Taxing homeowners on the value of their property (theresholds vary).
Let's say your house is worth a million pounds. How did it gain that value? Did it attain those lofty heights through some magic?
No , it gained value through government policy. It's government policy that has not provided the new hoses that are required in order to keep the price of houses down.
So the first point against this "Wealth Tax" is it's highly immoral for a government to artificially inflate the value of an asset (your house) and then once it attains a certain value, to tax you on it.

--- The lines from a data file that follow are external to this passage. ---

Relaxed crystal structures

AgZnGaTe3 (C2221), relaxed in r2SCAN:
{"group": "C222_1", "cell": {"a": 6.319, "b": 18.281, "c": 6.221}, "sites": [["Ag", "4b", 0, 0.0871, 0.25], ["Zn", "4b", 0, 0.7469, 0.25], ["Ga", "4b", 0, 0.417, 0.25], ["Te", "4a", 0.262, 0, 0], ["Te", "8c", 0.2432, 0.3305, 0.0158]]}
Relaxed crystal structures

Fe7Co4Ga (Cmmm), relaxed in r2SCAN:
{"group": "Cmmm", "cell": {"a": 12.084, "b": 4.057, "c": 5.652}, "sites": [["Ga", "2a", 0, 0, 0], ["Fe", "2d", 0, 0, 0.5], ["Fe", "4g", 0.3334, 0, 0], ["Fe", "4h", 0.3319, 0, 0.5], ["Fe", "4l", 0, 0.5, 0.2568], ["Co", "8o", 0.1689, 0, 0.2537]]}

Relaxed structures: Y2Pt4NiGa3

In Y2Pt4NiGa3, one Pt atom in 12 (site 2 of 3) was replaced by Al or Au. All runs used one cell of 30 atoms, in which the atoms and the lattice relaxed.

Al substituting for Pt (site 2 of 3) in Y2Pt4NiGa3 (C222), 1 in 12, relaxed in r2SCAN:
{"group": "C222", "cell": {"a": 5.683, "b": 17.14, "c": 10.975}, "sites": [["Al", "2d", 0, 0, 0.5], ["Ga", "2b", 0, 0.5, 0], ["Ga", "4g", 0, 0.1727, 0], ["Ga", "4k", 0.25, 0.25, 0.6279], ["Ga", "8l", 0.2423, 0.4177, 0.3567], ["Ni", "2a", 0, 0, 0], ["Ni", "4g", 0, 0.3277, 0], ["Pt", "2c", 0, 0.5, 0.5], ["Pt", "4h", 0, 0.1592, 0.5], ["Pt", "4h", 0, 0.336, 0.5], ["Pt", "4k", 0.25, 0.25, 0.8512], ["Pt", "8l", 0.2486, 0.0858, 0.1343], ["Y", "4k", 0.25, 0.25, 0.2507], ["Y", "8l", 0.2486, 0.0841, 0.7612]]}

Al substituting for Pt (site 2 of 3) in Y2Pt4NiGa3 (C222), 1 in 12, relaxed in PBEsol:
{"group": "C222", "cell": {"a": 5.632, "b": 16.917, "c": 11.025}, "sites": [["Al", "2d", 0, 0, 0.5], ["Ga", "2b", 0, 0.5, 0], ["Ga", "4g", 0, 0.1722, 0], ["Ga", "4k", 0.25, 0.25, 0.6302], ["Ga", "8l", 0.2415, 0.4172, 0.3562], ["Ni", "2a", 0, 0, 0], ["Ni", "4g", 0, 0.3285, 0], ["Pt", "2c", 0, 0.5, 0.5], ["Pt", "4h", 0, 0.1596, 0.5], ["Pt", "4h", 0, 0.3354, 0.5], ["Pt", "4k", 0.25, 0.25, 0.8513], ["Pt", "8l", 0.2485, 0.0855, 0.1359], ["Y", "4k", 0.25, 0.25, 0.249], ["Y", "8l", 0.2488, 0.0841, 0.7622]]}

Al substituting for Pt (site 2 of 3) in Y2Pt4NiGa3 (C222), 1 in 12, relaxed in HSE06:
{"group": "C222", "cell": {"a": 5.669, "b": 17.04, "c": 11.082}, "sites": [["Al", "2d", 0, 0, 0.5], ["Ga", "2b", 0, 0.5, 0], ["Ga", "4g", 0, 0.1728, 0], ["Ga", "4k", 0.25, 0.25, 0.6279], ["Ga", "8l", 0.2407, 0.4172, 0.3565], ["Ni", "2a", 0, 0, 0], ["Ni", "4g", 0, 0.3274, 0], ["Pt", "2c", 0, 0.5, 0.5], ["Pt", "4h", 0, 0.1592, 0.5], ["Pt", "4h", 0, 0.3359, 0.5], ["Pt", "4k", 0.25, 0.25, 0.8494], ["Pt", "8l", 0.2481, 0.0857, 0.1359], ["Y", "4k", 0.25, 0.25, 0.25], ["Y", "8l", 0.2487, 0.0842, 0.7619]]}

Au substituting for Pt (site 2 of 3) in Y2Pt4NiGa3 (C222), 1 in 12, relaxed in r2SCAN:
{"group": "C222", "cell": {"a": 5.711, "b": 17.089, "c": 10.994}, "sites": [["Au", "2d", 0, 0, 0.5], ["Ga", "2b", 0, 0.5, 0], ["Ga", "4g", 0, 0.1676, 0], ["Ga", "4k", 0.25, 0.25, 0.6362], ["Ga", "8l", 0.2431, 0.4149, 0.3612], ["Ni", "2a", 0, 0, 0], ["Ni", "4g", 0, 0.3328, 0], ["Pt", "2c", 0, 0.5, 0.5], ["Pt", "4h", 0, 0.1661, 0.5], ["Pt", "4h", 0, 0.3331, 0.5], ["Pt", "4k", 0.25, 0.25, 0.859], ["Pt", "8l", 0.2492, 0.0834, 0.1391], ["Y", "4k", 0.25, 0.25, 0.2406], ["Y", "8l", 0.2495, 0.0838, 0.7614]]}

Au substituting for Pt (site 2 of 3) in Y2Pt4NiGa3 (C222), 1 in 12, relaxed in PBEsol:
{"group": "C222", "cell": {"a": 5.646, "b": 16.932, "c": 11.032}, "sites": [["Au", "2d", 0, 0, 0.5], ["Ga", "2b", 0, 0.5, 0], ["Ga", "4g", 0, 0.1675, 0], ["Ga", "4k", 0.25, 0.25, 0.6373], ["Ga", "8l", 0.2432, 0.4147, 0.3604], ["Ni", "2a", 0, 0, 0], ["Ni", "4g", 0, 0.3329, 0], ["Pt", "2c", 0, 0.5, 0.5], ["Pt", "4h", 0, 0.1662, 0.5], ["Pt", "4h", 0, 0.3329, 0.5], ["Pt", "4k", 0.25, 0.25, 0.8583], ["Pt", "8l", 0.2492, 0.0834, 0.1401], ["Y", "4k", 0.25, 0.25, 0.2389], ["Y", "8l", 0.2496, 0.0838, 0.7627]]}

Au substituting for Pt (site 2 of 3) in Y2Pt4NiGa3 (C222), 1 in 12, relaxed in HSE06:
{"group": "C222", "cell": {"a": 5.673, "b": 17.03, "c": 11.125}, "sites": [["Au", "2d", 0, 0, 0.5], ["Ga", "2b", 0, 0.5, 0], ["Ga", "4g", 0, 0.1679, 0], ["Ga", "4k", 0.25, 0.25, 0.6357], ["Ga", "8l", 0.2423, 0.4144, 0.3609], ["Ni", "2a", 0, 0, 0], ["Ni", "4g", 0, 0.3325, 0], ["Pt", "2c", 0, 0.5, 0.5], ["Pt", "4h", 0, 0.1659, 0.5], ["Pt", "4h", 0, 0.333, 0.5], ["Pt", "4k", 0.25, 0.25, 0.8566], ["Pt", "8l", 0.2489, 0.0834, 0.1409], ["Y", "4k", 0.25, 0.25, 0.2388], ["Y", "8l", 0.2496, 0.0839, 0.7636]]}

Relaxed structures: CaFeO2

In CaFeO2, every Ca atom was replaced by Mg, Sr or Cd. Each began in the structure of CaFeO2, and the atoms and the lattice relaxed within its symmetry.

CdFeO2 (P4/mmm), spin-polarized, unstable to distortion according to a learned potential, relaxed in PBEsol (VASP):
{"group": "P4/mmm", "cell": {"a": 3.821, "c": 3.138}, "sites": [["Cd", "1d", 0.5, 0.5, 0.5], ["Fe", "1a", 0, 0, 0], ["O", "2f", 0, 0.5, 0]]}

CdFeO2 (P4/mmm), held on the lattice of CaFeO2, spin-polarized, relaxed in PBEsol (VASP):
{"group": "P4/mmm", "cell": {"a": 3.782, "c": 3.167}, "sites": [["Cd", "1d", 0.5, 0.5, 0.5], ["Fe", "1a", 0, 0, 0], ["O", "2f", 0, 0.5, 0]]}

Relaxed structures: Ba2CdBi2

In Ba2CdBi2, every Cd atom was replaced by Zn, Sn or Pb. Each began in the structure of Ba2CdBi2, and the atoms and the lattice relaxed within its symmetry.

Ba2ZnBi2 (Cmc21), relaxed in HSE06 (VASP):
{"group": "Cmc2_1", "cell": {"a": 4.907, "b": 18.339, "c": 8.563}, "sites": [["Ba", "4a", 0, 0.0296, 0.5091], ["Ba", "4a", 0, 0.2097, 0.832], ["Bi", "4a", 0, 0.1621, 0.2252], ["Bi", "4a", 0, 0.4351, 0.3017], ["Zn", "4a", 0, 0.4138, 0.6556]]}

Ba2SnBi2 (Cmc21), relaxed in PBEsol (VASP):
{"group": "Cmc2_1", "cell": {"a": 4.719, "b": 22.113, "c": 7.378}, "sites": [["Ba", "4a", 0, 0.0326, 0.4673], ["Ba", "4a", 0, 0.1957, 0.8017], ["Bi", "4a", 0, 0.1853, 0.2834], ["Bi", "4a", 0, 0.4201, 0.2903], ["Sn", "4a", 0, 0.3938, 0.6808]]}

Ba2PbBi2 (Cmc21), relaxed in HSE06 (VASP):
{"group": "Cmc2_1", "cell": {"a": 4.887, "b": 22.046, "c": 7.693}, "sites": [["Ba", "4a", 0, 0.0343, 0.0245], ["Ba", "4a", 0, 0.1954, 0.699], ["Bi", "4a", 0, 0.186, 0.2257], ["Bi", "4a", 0, 0.4244, 0.2074], ["Pb", "4a", 0, 0.3957, 0.82]]}

Ba2PbBi2 (Cmc21), relaxed in PBEsol (VASP):
{"group": "Cmc2_1", "cell": {"a": 4.881, "b": 21.54, "c": 7.493}, "sites": [["Ba", "4a", 0, 0.0311, 0.4736], ["Ba", "4a", 0, 0.1963, 0.8022], ["Bi", "4a", 0, 0.1861, 0.2815], ["Bi", "4a", 0, 0.4225, 0.2828], ["Pb", "4a", 0, 0.3971, 0.6834]]}

Ba2PbBi2 (Cmc21), relaxed in r2SCAN (VASP):
{"group": "Cmc2_1", "cell": {"a": 4.895, "b": 22.159, "c": 7.654}, "sites": [["Ba", "4a", 0, 0.0341, 0.026], ["Ba", "4a", 0, 0.1954, 0.7], ["Bi", "4a", 0, 0.1867, 0.2234], ["Bi", "4a", 0, 0.4237, 0.2089], ["Pb", "4a", 0, 0.3952, 0.8182]]}

Ba2ZnBi2 (Cmc21), held on the lattice of Ba2CdBi2, relaxed in HSE06 (VASP):
{"group": "Cmc2_1", "cell": {"a": 5.019, "b": 18.711, "c": 8.558}, "sites": [["Ba", "4a", 0, 0.0273, 0.5093], ["Ba", "4a", 0, 0.2095, 0.8306], ["Bi", "4a", 0, 0.1611, 0.2278], ["Bi", "4a", 0, 0.4352, 0.3021], ["Zn", "4a", 0, 0.4135, 0.6537]]}

Ba2ZnBi2 (Cmc21), held on the lattice of Ba2CdBi2, relaxed in PBEsol (VASP):
{"group": "Cmc2_1", "cell": {"a": 4.981, "b": 18.4, "c": 8.378}, "sites": [["Ba", "4a", 0, 0.0266, 0.9891], ["Ba", "4a", 0, 0.2116, 0.6748], ["Bi", "4a", 0, 0.1606, 0.2732], ["Bi", "4a", 0, 0.4338, 0.1973], ["Zn", "4a", 0, 0.4157, 0.8419]]}

Ba2ZnBi2 (Cmc21), held on the lattice of Ba2CdBi2, relaxed in r2SCAN (VASP):
{"group": "Cmc2_1", "cell": {"a": 5.029, "b": 18.737, "c": 8.549}, "sites": [["Ba", "4a", 0, 0.0269, 0.9897], ["Ba", "4a", 0, 0.2104, 0.6708], ["Bi", "4a", 0, 0.1606, 0.2724], ["Bi", "4a", 0, 0.4347, 0.1976], ["Zn", "4a", 0, 0.4143, 0.846]]}
Relaxed structures: Bi2O2Se

Films of Bi2O2Se with (101) faces were cut to different thicknesses. Each has the bulk's composition, and bare surfaces. The in-plane lattice was held at the bulk's, and all atoms relaxed.

Bi2O2Se (I4/mmm), relaxed in PBE (GPAW):
{"group": "I4/mmm", "cell": {"a": 3.922, "c": 12.39}, "sites": [["Bi", "4e", 0, 0, 0.3529], ["O", "4d", 0, 0.5, 0.25], ["Se", "2a", 0, 0, 0]]}

Relaxed structures: P63mc AlN(11-20) on R-3c Cr2O3(01-12)

1 cell of AlN(11-20) on 1 of Cr2O3(01-12), with [0001] along [2-1-10]; the film is strained by −0.1% and −0.6% in the plane and +0.3% along its normal. The learned potential PET-MAD placed the film on the substrate, for up to three pairs of terminations. DFT then relaxed up to 6 Å on each side of the interface, with the rest of the substrate held and the rest of the film rigid, and the same atoms of each slab alone.

The interface (24 Al, 20 Cr, 24 N and 30 O atoms), relaxed in r2SCAN+rVV10:
98
Lattice="4.943 0 0 0 5.364 0 0 0 50.4" pbc="T T F"
O 1.731 1.158 7.563
O 0.745 3.84 7.563
Cr 0.157 0.255 7.981
Cr 2.318 2.937 7.982
O 3.984 1.758 8.539
O 3.434 4.441 8.539
Cr 2.506 0.574 9.353
Cr 4.911 3.255 9.352
O 1.702 2.498 9.794
O 0.773 5.18 9.794
O 3.235 0.728 11.133
O 4.181 3.41 11.132
Cr 2.47 2.636 11.528
Cr 0.002 5.317 11.526
O 0.951 1.416 12.285
O 1.52 4.098 12.285
Cr 2.471 0.296 12.989
Cr 0 2.978 12.989
O 3.232 2.116 13.4
O 4.183 4.798 13.4
O 1.711 0.311 14.795
O 0.76 2.993 14.795
Cr 2.471 2.131 15.206
Cr 0 4.813 15.206
O 3.992 1.011 15.91
O 3.422 3.693 15.91
Cr 0 2.573 16.613
Cr 2.471 5.255 16.613
O 1.711 1.712 17.025
O 0.76 4.394 17.025
O 4.183 2.588 18.419
O 3.232 5.27 18.419
Cr 2.471 1.727 18.831
Cr 0 4.409 18.831
O 0.95 0.613 19.533
O 1.522 3.296 19.534
Cr 0.008 2.18 20.233
Cr 2.464 4.863 20.237
O 3.243 1.31 20.642
O 4.171 3.995 20.631
O 0.767 2.214 22.038
O 1.709 4.905 22.055
Cr 2.501 1.334 22.442
Cr 4.919 4.041 22.427
O 3.997 0.214 23.217
O 3.421 2.899 23.166
Cr 0.054 1.789 23.877
Cr 2.421 4.446 23.922
O 0.616 3.739 24.249
O 1.846 0.995 24.283
Al 2.033 1.929 25.846
N 2.757 3.705 25.79
N 0.139 1.887 25.908
Al 4.607 3.648 25.863
Al 2.111 4.587 27.327
N 2.657 1.008 27.353
Al 4.538 0.981 27.379
N 0.226 4.578 27.362
N 0.194 1.885 28.927
Al 2.084 1.896 28.915
N 2.674 3.689 28.899
Al 4.568 3.673 28.912
N 2.67 1.003 30.467
Al 4.562 0.997 30.474
N 0.199 4.57 30.466
Al 2.092 4.576 30.461
N 0.199 1.889 32.023
Al 2.091 1.895 32.023
N 2.67 3.686 32.024
Al 4.563 3.68 32.023
N 2.67 1.004 33.579
Al 4.563 0.998 33.579
N 0.199 4.572 33.579
Al 2.091 4.577 33.579
N 0.199 1.889 35.134
Al 2.091 1.895 35.135
N 2.67 3.686 35.135
Al 4.563 3.68 35.135
N 2.67 1.004 36.691
Al 4.563 0.998 36.69
N 0.199 4.572 36.69
Al 2.091 4.577 36.69
N 0.201 1.891 38.241
Al 2.091 1.897 38.24
N 2.673 3.684 38.241
Al 4.563 3.679 38.241
N 2.667 1.011 39.798
Al 4.562 0.995 39.779
N 0.197 4.565 39.799
Al 2.091 4.581 39.778
N 0.209 1.891 41.355
Al 2.099 1.907 41.392
N 2.68 3.685 41.355
Al 4.57 3.67 41.393
Al 4.471 0.84 42.714
Al 2 4.735 42.714
N 2.709 1.005 42.884
N 0.239 4.57 42.884

The strained slab of P63mc AlN(11-20) alone (24 Al and 24 N atoms), relaxed in r2SCAN+rVV10:
48
Lattice="4.943 0 0 0 5.364 0 0 0 30.24" pbc="T T F"
N 0.239 1.903 6.575
N 2.711 3.704 6.575
Al 2.005 2.065 6.746
Al 4.477 3.542 6.746
N 2.686 1.019 8.115
Al 4.577 1.004 8.073
N 0.215 4.588 8.115
Al 2.105 4.603 8.074
N 0.201 1.898 9.671
Al 2.096 1.914 9.687
N 2.673 3.709 9.671
Al 4.568 3.693 9.687
N 2.676 1.019 11.233
Al 4.568 1.015 11.228
N 0.204 4.588 11.233
Al 2.097 4.592 11.228
N 0.204 1.905 12.786
Al 2.096 1.911 12.787
N 2.675 3.702 12.787
Al 4.567 3.696 12.786
N 2.675 1.02 14.343
Al 4.567 1.014 14.342
N 0.204 4.587 14.342
Al 2.096 4.593 14.342
N 0.204 1.905 15.897
Al 2.096 1.911 15.898
N 2.675 3.702 15.898
Al 4.567 3.696 15.898
N 2.675 1.02 17.454
Al 4.567 1.014 17.453
N 0.204 4.587 17.453
Al 2.096 4.593 17.454
N 0.205 1.907 19.005
Al 2.096 1.913 19.003
N 2.677 3.7 19.005
Al 4.567 3.695 19.004
Al 4.566 1.011 20.542
Al 2.096 4.596 20.542
N 2.671 1.027 20.562
N 0.201 4.58 20.562
N 0.213 1.907 22.118
N 2.684 3.701 22.118
Al 2.104 1.923 22.155
Al 4.575 3.686 22.156
Al 4.476 0.856 23.477
Al 2.004 4.751 23.477
N 2.714 1.021 23.647
N 0.243 4.586 23.647

Relaxed surfaces of SnNaP (P63mc)

Miller indices refer to the conventional cell with roughly a = 3.9 Å, c = 11.7 Å. A slab's termination, or an adsorbate's site, needn't be the most stable one. Unless it was free, the lattice is the bulk crystal's, which may come from another functional.

A (0001) slab (2 Na, 2 P and 2 Sn atoms), relaxed in r2SCAN with the first 3 atoms held:
6
Lattice="3.9056 0 0 -1.9528 3.3824 0 0 0 23.8471" pbc="T T F"
P 1.953 1.127 9.32
Sn 0 0 10.628
Na 1.953 1.127 13.219
Na 0 2.255 7.563
P 0 2.255 14.912
Sn 0 0 16.248

A (10-10) slab (10 Na, 10 P and 10 Sn atoms), relaxed in r2SCAN:
30
Lattice="3.9056 0 0 0 11.6186 0 0 0 31.7318" pbc="T T F"
Sn 0 0.087 7.807
P 1.953 10.166 8.442
Na 1.953 3.015 8.644
Na 0 8.124 9.531
P 0 4.827 9.588
Sn 1.953 0.047 10.688
Sn 1.953 5.842 10.884
Na 0 2.829 11.812
P 0 10.335 11.794
Na 1.953 8.377 12.974
P 1.953 4.526 13.172
Sn 0 0.04 14.055
Sn 0 5.818 14.294
P 1.953 10.337 15.163
Na 1.953 2.624 15.357
Na 0 8.434 16.375
P 0 4.527 16.568
Sn 1.953 0.008 17.438
Sn 1.953 5.849 17.677
P 0 10.336 18.56
Na 0 2.568 18.758
P 1.953 4.526 19.938
Na 1.953 8.639 19.92
Sn 0 0.032 20.848
Sn 0 5.856 21.044
P 1.953 10.636 22.144
Na 1.953 2.314 22.201
Na 0 8.824 23.087
P 0 4.357 23.29
Sn 1.953 5.897 23.924

A (0001) slab (4 Na, 4 P and 4 Sn atoms), relaxed in r2SCAN with the first 4 atoms held:
12
Lattice="3.9056 0 0 0 6.7647 0 0 0 26.4386" pbc="T T F"
Na 1.953 1.127 13.219
Na 0 4.51 13.219
P 0 2.255 15.129
P 1.953 5.637 15.129
Na 1.953 5.603 7.858
P 1.953 1.114 9.427
P 0 4.515 9.487
Sn 1.953 3.336 10.718
Sn 0 0.031 10.762
Sn 1.953 3.405 16.387
Sn 0 6.732 16.466
Na 0 2.266 18.507

A (10-13) slab (10 Na, 10 P and 10 Sn atoms), relaxed in r2SCAN with the first 12 atoms held:
30
Lattice="3.9056 0 0 1.9528 15.4258 0 0 0 26.7199" pbc="T T F"
Sn 1.953 15.394 11.667
Na 1.953 2.662 12.523
P 1.953 12.925 12.505
P 3.906 4.842 12.93
Sn 1.953 6.568 12.941
Na 1.953 10.004 12.947
Sn 3.906 13.169 14.215
Na 3.906 0.437 15.07
P 3.906 10.7 15.053
P 1.953 2.617 15.477
Sn 3.906 4.344 15.488
Na 3.906 7.779 15.495
P 3.906 8.124 7.402
Na 1.953 5.546 7.474
Sn 1.953 9.806 7.468
P 3.906 3 7.801
Na 3.906 0.198 7.864
Sn 1.953 2.498 9.428
P 3.906 15.209 9.903
Sn 3.906 8.627 10.045
Na 3.906 4.824 10.167
P 1.953 6.93 10.361
Na 3.906 12.268 10.379
Sn 1.953 10.915 16.807
P 1.953 8.339 17.662
Na 1.953 5.311 17.847
P 3.906 0.274 17.977
Sn 1.953 1.9 18.044
Na 3.906 13.653 17.978
Sn 3.906 9.347 19.071

A (10-12) slab (10 Na, 10 P and 10 Sn atoms), relaxed in r2SCAN with the first 13 atoms held:
30
Lattice="3.9056 0 0 0 13.4445 0 0 0 29.4351" pbc="T T F"
P 0 2.804 11.624
Na 0 0.019 12.611
Sn 1.953 3.367 13.256
Sn 0 10.089 13.256
Na 0 6.174 13.586
P 1.953 8.392 13.572
P 1.953 1.102 14.547
Na 1.953 11.762 15.534
Sn 0 1.665 16.179
Sn 1.953 8.387 16.179
Na 1.953 4.472 16.509
P 0 6.69 16.495
P 0 12.845 17.47
Sn 0 11.591 7.035
P 1.953 9.978 7.543
Na 0 7.542 7.958
P 1.953 5.335 8.886
Na 1.953 2.576 9.494
Sn 1.953 11.333 9.927
Sn 0 5.29 10.582
P 0 9.783 10.676
Na 1.953 7.703 10.814
Na 0 10.062 18.096
Sn 0 6.661 19.081
Sn 1.953 13.297 19.166
Na 0 2.932 19.419
P 1.953 5.075 19.666
P 1.953 10.85 20.292
Sn 0 9.542 21.225
Na 1.953 6.983 21.688

A (0001) slab (6 Na, 6 P and 6 Sn atoms), relaxed in r2SCAN with the first 6 atoms held:
18
Lattice="6.7647 0 0 3.3824 5.8584 0 0 0 26.4386" pbc="T T F"
Na 4.51 0 13.219
Na 1.127 1.953 13.219
Na 4.51 3.906 13.219
P 2.255 0 15.129
P 5.637 1.953 15.129
P 2.255 3.906 15.129
Na 2.255 0 7.66
Na 2.255 3.906 7.66
P 4.519 0.016 9.224
P 7.874 1.953 9.224
P 4.519 3.889 9.224
Sn 3.376 1.953 10.543
Sn 6.768 3.911 10.543
Sn 3.385 5.853 10.543
Sn 3.356 1.953 16.445
Sn 6.778 3.929 16.445
Sn 3.396 5.835 16.445
Na 5.637 1.953 18.534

The second point is that most houses are subject to a mortgage. i.e. you are actually in debt to the value of the house. It's in effect a negative asset. So is the government really saying they are going to tax you on the debt you owe?
Not only that, you don't actually own a house while it's subject to a mortgage. The Bank or Building Society hold the deeds of the house until the mortgage is paid off.
So is the government really going to tax you on something you don't actually own?
Is the government going to tax the lender and the occupier pro rata on what percentage of the house each owns? As an example, if you've paid off 20% of your mortgage, do you pay 20% of the tax payable and the lender pay the 80%? Who is going to work that out? How much will it cost the government to employ extra people to work that out?
If the government accepts the above and only taxes houses that are owned outright, don't forget that all other houses have increased in price at the same rate. So for instance you bought a house 10 years ago at £500,000 and it's now worth £1 million, ALL the other houses in the area have increased in price at the same rate.
So the COMPARABLE VALUE hasn't actually increased. Yes the monetary amount is higher, but that amount only buys you the same asset.
Again, is it moral for the government to tax something that hasn't actually increased in value compared to similar assets?
Now, you could argue that if you buy a house for 50K, spend 5K doing it up and you sell it for 100K, then there should be a tax on the profit. But there already is capital gains tax, or corporation tax payable on that.
I could go on and on about the immorality of such a tax, how it is unworkable, how it would be expensive to administer.
There is talk of local councils administering the scheme, basically reporting property values back to HMRC. But that's an extra burden on local government for which they are not being paid.
I wouldn't be surprised if local councils refused to administer the scheme. And I would especially expect Reform councils to refuse to comply.